Facing the world by clenching the 10 fingers to form two fists
(Note) Last Friday night I finished giving my lecture to the MBA students at the National University of Laos via a videoconference system provided by JICA. The main topic was "ASEAN Economic Integration."
"The 10 fingers" here refer to the 10 ASEAN countries. The "fist" signifies the strengthened integration, solidarity and bond of the ASEAN countries. "Facing the world," does not mean to start a war, but to secure global competitiveness (although the ASEAN membership of Vietnam and the Philippines may have one reason China refrained from military intervention in the recent clash in the South China Sea or East Sea to Vietnam).

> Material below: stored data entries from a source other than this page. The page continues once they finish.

Values estimated by a neural network for known or invented materials.

Q: What does ML-r²SCAN give for Cu and Nb on each other's sites in NbAlCu (space group P63/mmc) (charge: 0)?
A: The energy to exchange two nearby atoms is 2.26 eV.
Values estimated by a neural network for known or invented materials (not first-principles results).

Compound	Symmetry	Functional	C13 [GPa]
In2 S2 Te1	Pbca, #61	ML-r2SCAN+rVV10	13
Cr1 S4 U1	Pbcn, #60	ML-r2SCAN+U	61
ordered GeBi$_4$Te$_{2.8}$Se$_{4.2}$	R3, #146	ML-r2SCAN+rVV10	17
Cu1 Gd2 Rb1 Se4	Cmcm, #63	ML-r2SCAN+rVV10	27
O8 Sn2 Te3	Cmcm, #63	ML-r2SCAN meta-GGA	18
ordered La$_3$GeTe$_{1.5}$Se$_{0.5}$	C2/m, #12	ML-r2SCAN+rVV10	44
C$_{12}$H$_{24}$TiNb$_{10}$O$_8$	P$\bar{1}$, #2	ML-r2SCAN+rVV10	26
Ga1 La2 Pt4 Si3	P$\bar{4}$m2, #115	ML-r2SCAN meta-GGA	126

Estimates, from a fitted model

# ML-estimated enthalpy of formation [eV/atom]; ML-estimated coefficient of thermal conductivity [W/(cm K)]; ML-estimated average atomic volume [Å^3]
TlCeF4 = -3.56 0.0129 17.48
NdSiCo2 = -0.57 0.135 16.58
Li3BiS3 = -1.06 0.0093 19.65
Hf2Pd3 [I4/mmm] = -0.82 0.125 17.13
CuNi2 = -0.01 1.21 11.16
Hf6Au7Ga16 = -0.45 0.122 17.23
Rh7Nb3 = -0.49 0.334 14.67
InAsO4 = -1.69 0.106 12.81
* vanadium in molybdenum at 450 K: ML-r2SCAN grain boundary segregation free energy -0.03 eV
* Hf₃Zn₂O in P4₁32: ML-r2SCAN, quasi-harmonic to first order average linear CTE at 300 K (r2SCAN) 9.7 ×10⁻⁶ K⁻¹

Values estimated by a neural network for possibly hypothetical materials (not simulated directly)

O32ScTa8Y7 [C2]; ML-r²SCAN; shear modulus of elasticity 70 GPa
MgP2 [P4_32_12], sulfur substituting for phosphorus; ML-DD-RSH-CAM (remark: further charges may be stable); (0/-) charge transition level above the VBM 1.8 eV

BiLa2Te in R-3m | ML-DFT-r2SCAN | ε″ (interband, 5 eV): 9
Au2CaAs in Cmcm | ML-DFT-r2SCAN | ε″ (interband, 5 eV): 6.5
SnNb2La4 in P6_3/mmc | ML-DFT-r2SCAN | ε″ (interband, 5 eV): 7.3
Ga5Ni6V in Immm | ML-DFT-r2SCAN | ε″ (interband, 5 eV): 10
* α-Pt₂Si(100) on top of orthorhombic SrBi₂Ta₂O₉(110): ML-r2SCAN+rVV10 with HSE06 band edges (remark: this method failed a lab check) ΦBp 3.03 eV
* Ni₂HfGa [#123]: ML-r2SCAN Debye characteristic temperature 271 K
* Bi2Pt4Sn3 [Cmce]: ML-r2SCAN min. plasma freq. 3.06 eV
* Sc₃Ni₄ [#176]: ML-r2SCAN largest spin magnetic moment in an atom-centered sphere 0.25 Bohr magnetons
* Ba2OS [P4/nmm], Cl on O's site, in the growth that favours it most: ML-r2SCAN+rVV10 with HSE06 band edges (remark: further charges may be stable) energy of formation for net charge 0 with the electron chemical potential at the VBM 1.15 eV
* Bi₆Fe₂Zr₃O₁₈ [#8]: ML-r2SCAN+U estimated smallest valence-to-conduction band separation at the same k-point 2.63 eV
* Rb₃Al₂Bi₃ [#63]: ML-r2SCAN shifted to the HSE06 gap+SOC direct optical absorption coefficient α at λ = 589 nm 26.7 per μm
* Ca₂MgPd₄Co₃ [#115]: ML-r2SCAN min. plasma freq. 3.39 eV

Within ML-DFT (r2SCAN), monoclinic Y$_{8}$AlSi$_{16}$Ag$_{7}$Pd$_{8}$ in #4 is found to have a predicted band gap of 0.00 eV.

Within ML-r2SCAN, quasi-harmonic to first order, orthorhombic NO$_{3}$Br in #20 is found to have a r²SCAN orientation-averaged coefficient of linear thermal expansion at 300 K of 32.0 ppm/°C.

Within ML-r2SCAN+rVV10, the Ni (100)–1L InSe interface is found to have a W$_{ad}$ (unrelaxed) of 1.88 J/m^2.

Within ML-r2SCAN+rVV10, triclinic La$_{16}$Mg$_{3}$In$_{9}$Sn$_{4}$ in #1 is found to have an enthalpy of formation of -0.63 eV atom⁻¹.

the Ti (0001)/rhombohedral BaTiO$_{3}$ (11$\bar{2}$0) interface was studied in ML-r2SCAN+rVV10 with HSE06 band edges (remark: this method failed a lab check), where its n-type barrier height equals 0.20 eV.

Within ML-r2SCAN+rVV10, orthorhombic RaBiO$_{2}$Br in #63 is found to have a hole effective mass of 3.16 m_e.

Within ML-r2SCAN+rVV10, orthorhombic Si$_{3}$S$_{2}$IBr$_{2}$Cl in #63 is found to have a predicted band gap of 2.63 eV.

monoclinic Hf$_{3}$Ta$_{9}$Mn$_{2}$Zn$_{4}$O$_{18}$ in #6 was studied in ML-DFT (r2SCAN), where its G equals 90 GPa.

"To turn against Vietnam is tantamount to turning against all of ASEAN""
But this is on the condition that ASEAN join together to form a clenched fist. If its fingers are not tightly clenched, it does not have enough power to face the world.
A fist is clenched to fight, but the fingers not joined together can perform numerous tasks. Furthermore, each finger has its own role. For example, the pinky, or little finger, is essential when griping a golf club or shinai (bamboo sword) in kendo (Japanese fencing).
In some instances, the fingers supplement each other to perform delicate tasks. In other situations, the fingers form a fist to overcome difficulties and predicaments. This flexibility, I think, is the appeal of ASEAN. It is a uniquely Asian aspect, unlike, for example, the EU in Europe.
This is my observation of ASEAN and the AEC (ASEAN Economic Community).
I note that about first phrase was inspired by the Japanese subtitle of a line in Spartacus: Vengeance, a new Zealand produced television series, available in DVD/Blue-ray Disc formats.